At the start of the twentieth century, a young girl and her family emigrate from Lithuania in search of a better life in America, only to land on the Emerald Isle instead. In 1958, a mute Jewish boy locked away in a mental institution outside of Dublin forms an unlikely friendship with a man consumed by the story of the love he lost nearly two decades earlier. And in present-day London, an Irish journalist is forced to confront her conflicting notions of identity and family when her Jewish boyfriend asks her to make a true leap of faith. These three arcs, which span generations and intertwine in revelatory ways, come together to tell the haunting story of Ireland’s all-but-forgotten Jewish community. Ruth Gilligan’s beautiful and heartbreaking Nine Folds Make a Paper Swan explores the question of just how far we will go to understand who we really are, and to feel at home in the world.
PUBLISHERS WEEKLY
Gilligan makes a stellar U.S. debut with this wistful and lyrical multigenerational tale linking the struggles of two immigrant Jewish families in Dublin with an Irish Catholic woman's complicated relationship with her Jewish lover. The book is narrated by the three central characters: Ruth, who emigrates with her family from Lithuania in 1901 and winds up in Cork; Shem, struck mute after discovering his adored mother's shocking secret, and then institutionalized in 1958; and Aisling, a journalist expat in London in 2011 who must decide whether to convert to Judaism to marry boyfriend Noah. These characters long for acceptance and freedom within the rigid strictures of culture and religion.

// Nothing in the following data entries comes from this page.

Ir 5.457 3.151 12.684
Ir 8.186 3.151 12.684
Ir -1.364 5.514 12.684
Ir 1.364 5.514 12.684
Ir 4.093 5.514 12.684
Ir 6.822 5.514 12.684
Ir -2.729 7.877 12.684
Ir 0 7.877 12.684
Ir 2.729 7.877 12.684
Ir 5.457 7.877 12.684
Ir 0.022 0.002 14.889
Ir 4.07 2.345 14.901
Ir -1.346 2.362 14.881
Ir 1.364 2.359 14.923
Ir 6.823 2.368 14.892
Ir -2.722 4.726 14.9
Ir 0.019 4.733 14.924
Ir 2.727 4.719 14.895
Ir 5.472 4.738 14.928
Ir -4.074 7.076 14.899
Ir 1.345 7.092 14.909
Ir 4.112 7.073 14.913
Ir -2.697 9.443 14.945
Ir 0.001 9.438 14.902
Ir 2.726 9.442 14.88
Ir -1.359 7.082 14.951
Ir 5.449 1.614 17.024
Ir 8.213 1.579 17.024
Ir -1.337 3.914 17.039
Ir 4.096 3.931 17.039
Ir 2.725 6.301 17.05
Ir -4.084 8.637 17.02
Ir 4.086 8.661 17.037
Ir -2.751 6.237 17.139
Ir 1.415 8.713 17.136
Ir -0.04 1.538 17.163
Ir 1.37 3.94 17.177
Ir 6.844 3.889 17.163
Ir 0.023 6.308 17.164
Ir 2.699 1.571 17.288
Ir 5.409 6.33 17.294
Ir -1.321 8.674 17.278
C 0.323 1.055 19.214
H 4.216 4.193 19.191
C 7.225 4.278 19.219
C 7.576 5.742 19.174
C -0.39 9.2 19.245
C 1.098 9.239 19.189
C 1.816 1.082 19.259
C 2.424 2.369 19.332
C 1.554 3.581 19.288
C 6.407 6.63 19.267
C -0.11 6.705 19.273
C -0.988 7.911 19.32
H 10.846 0.042 19.396
H 6.938 0.805 19.356
H -0.571 3.966 19.414
C 5.075 6.145 19.442
H 2.025 6.34 19.374
H 8.115 3.686 19.483
H -4.307 7.686 19.488
H 2.345 0.231 19.703
H 4.536 0.603 19.676
H 2.105 4.447 19.663
H -0.644 5.833 19.66
H 4.329 6.888 19.74
H 3.406 2.454 19.806
H -2.503 6.022 19.831
H -1.964 7.829 19.804
C 4.829 4.746 19.95
C 0.202 3.451 20.018
C 1.25 6.845 19.989
C -0.259 2.014 20.243
H 9.554 1.952 20.24
H 5.899 2.877 20.214
C 6.108 3.96 20.208
C 1.694 8.287 20.216
H 2.794 8.368 20.209
H 4.198 4.787 20.857
H 0.252 3.989 20.983
H 1.216 6.301 20.951
H 0.077 1.665 21.241
H 6.484 4.217 21.221
H 1.358 8.63 21.216

A slab (C24H32Ir96), relaxed in rev-vdW-DF2 with the first 64 atoms held:
152
Lattice="10.9144 0 0 -5.4572 9.4522 0 0 0 30" pbc="T T F"
Ir 1.364 0.788 6
Ir 4.093 0.788 6
Ir 6.822 0.788 6
Ir 9.55 0.788 6
Ir 0 3.151 6
Ir 2.729 3.151 6
Ir 5.457 3.151 6
Ir 8.186 3.151 6
Ir -1.364 5.514 6
Ir 1.364 5.514 6
Ir 4.093 5.514 6
Ir 6.822 5.514 6
Ir -2.729 7.877 6
Ir 0 7.877 6
Ir 2.729 7.877 6
Ir 5.457 7.877 6
Ir 0 0 8.228
Ir 2.729 0 8.228
Ir 5.457 0 8.228
Ir 8.186 0 8.228
Ir -1.364 2.363 8.228
Ir 1.364 2.363 8.228
Ir 4.093 2.363 8.228
Ir 6.822 2.363 8.228
Ir -2.729 4.726 8.228
Ir 0 4.726 8.228
Ir 2.729 4.726 8.228
Ir 5.457 4.726 8.228
Ir -4.093 7.089 8.228
Ir -1.364 7.089 8.228
Ir 1.364 7.089 8.228
Ir 4.093 7.089 8.228
Ir 0 1.575 10.456
Ir 2.729 1.575 10.456
Ir 5.457 1.575 10.456
Ir 8.186 1.575 10.456
Ir -1.364 3.938 10.456
Ir 1.364 3.938 10.456
Ir 4.093 3.938 10.456
Ir 6.822 3.938 10.456
Ir -2.729 6.301 10.456
Ir 0 6.301 10.456
Ir 2.729 6.301 10.456
Ir 5.457 6.301 10.456
Ir -4.093 8.665 10.456
Ir -1.364 8.665 10.456
Ir 1.364 8.665 10.456
Ir 4.093 8.665 10.456
Ir 1.364 0.788 12.684
Ir 4.093 0.788 12.684
Ir 6.822 0.788 12.684
Ir 9.55 0.788 12.684
Ir 0 3.151 12.684
Ir 2.729 3.151 12.684
Ir 5.457 3.151 12.684
Ir 8.186 3.151 12.684
Ir -1.364 5.514 12.684
Ir 1.364 5.514 12.684
Ir 4.093 5.514 12.684
Ir 6.822 5.514 12.684
Ir -2.729 7.877 12.684
Ir 0 7.877 12.684
Ir 2.729 7.877 12.684
Ir 5.457 7.877 12.684
Ir 2.736 0 14.919
Ir 8.196 0.005 14.925
Ir 4.088 2.346 14.916
Ir 1.372 2.351 14.907
Ir 6.829 2.36 14.892
Ir 9.541 2.362 14.94
Ir 0.01 4.702 14.91
Ir 2.741 4.71 14.899
Ir 5.441 4.728 14.905
Ir 8.187 4.707 14.925
Ir -1.364 7.084 14.887
Ir 1.359 7.089 14.922
Ir 4.096 7.09 14.903
Ir 6.809 7.089 14.913
Ir 0.006 9.45 14.889
Ir 5.447 9.451 14.898
Ir 0.01 1.561 17.044
Ir 5.464 1.553 17.013
Ir -2.736 6.314 17.041
Ir 2.735 6.276 17.025
Ir 6.842 3.963 17.084
Ir 0.021 6.305 17.077
Ir -4.095 8.642 17.073
Ir -1.329 8.643 17.134
Ir 1.393 8.651 17.132
Ir 2.726 1.546 17.245
Ir 1.435 3.914 17.151
Ir 4.118 3.901 17.19
Ir -1.323 3.977 17.195
Ir 5.454 6.322 17.179
Ir 4.097 8.639 17.198
Ir 8.209 1.627 17.264
H 6.412 3.901 18.812
H -0.296 5.897 18.845
C 5.2 4.188 18.962
C -0.502 4.699 19.009
H -3.697 9.207 18.951
C 2.642 0.518 19.116
C 7.33 0.962 19.234
C 0.868 4.105 19.162
C 5.213 5.672 19.173
C 3.407 8.478 19.227
C 1.979 8.952 19.161
C -1.555 9.146 19.162
H -0.326 1.464 19.283
H 4.731 0.383 19.401
H 6.342 1.393 19.431
C 8.461 1.812 19.42
H 0.736 3.071 19.502
H 4.191 5.941 19.481
H 3.406 7.411 19.472
H 8.233 2.841 19.701
H 1.258 8.406 19.794
H 1.734 5.923 19.932
C 9.747 1.271 19.997
H 7.176 5.745 20.001
H -2.459 7.434 20.104
H 4.594 2.391 20.157
C 4.977 3.412 20.214
C 1.673 4.854 20.21
H 2.699 4.47 20.283
H -2.309 4.834 20.322
C -1.222 4.758 20.31
C 6.164 6.069 20.282
H -0.698 7.47 20.259
C -1.599 8.102 20.261
H 5.247 8.823 20.345
C 4.229 9.23 20.269
C 2.324 1.112 20.443
H 6.213 7.159 20.415
H 1.649 1.965 20.517
H -0.912 1.837 20.911
H 3.742 9.063 21.254
C 5.209 3.987 21.411
C -0.54 4.73 21.472
C 2.831 0.577 21.573
C 0.959 4.701 21.573
C 5.716 5.391 21.595
C -1.721 8.83 21.617
H -0.715 9.158 21.951
H 1.267 3.749 22.051
H 4.912 5.993 22.064
H 4.986 3.416 22.319
H 6.542 5.395 22.331
H 1.294 5.49 22.273
H -1.102 4.733 22.413
H -2.069 8.129 22.399
H 2.581 1.044 22.533

A slab (C24H32Ir96), relaxed in rev-vdW-DF2 with the first 64 atoms held:
152
Lattice="10.9144 0 0 -5.4572 9.4522 0 0 0 30" pbc="T T F"
Ir 1.364 0.788 6
Ir 4.093 0.788 6
Ir 6.822 0.788 6
Ir 9.55 0.788 6
Ir 0 3.151 6
Ir 2.729 3.151 6
Ir 5.457 3.151 6
Ir 8.186 3.151 6
Ir -1.364 5.514 6
Ir 1.364 5.514 6
Ir 4.093 5.514 6
Ir 6.822 5.514 6
Ir -2.729 7.877 6
Ir 0 7.877 6
Ir 2.729 7.877 6
Ir 5.457 7.877 6
Ir 0 0 8.228
Ir 2.729 0 8.228
Ir 5.457 0 8.228
Ir 8.186 0 8.228
Ir -1.364 2.363 8.228
Ir 1.364 2.363 8.228
Ir 4.093 2.363 8.228
Ir 6.822 2.363 8.228
Ir -2.729 4.726 8.228
Ir 0 4.726 8.228
Ir 2.729 4.726 8.228
Ir 5.457 4.726 8.228
Ir -4.093 7.089 8.228
Ir -1.364 7.089 8.228
Ir 1.364 7.089 8.228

Gilligan weaves a mesmerizing blend of plot and character while exploring themes of assimilation and displacement, suggesting what binds us all is storytelling; a book on Jewish conversion links Aisling and Sham, while Ruth, as a midwife, reprises her aspiring playwright father's "forgotten ideas" and "all the little Irish snippets" of her youth.
Customer Reviews
A Frustrating End
From the outset, the reader knows the lives of the three character are intertwined. The story unfolds little by little, allowing the reader to start finding the thread slowly, winding it round and round until it begins to unspool. Fascinating story, well-drawn characters.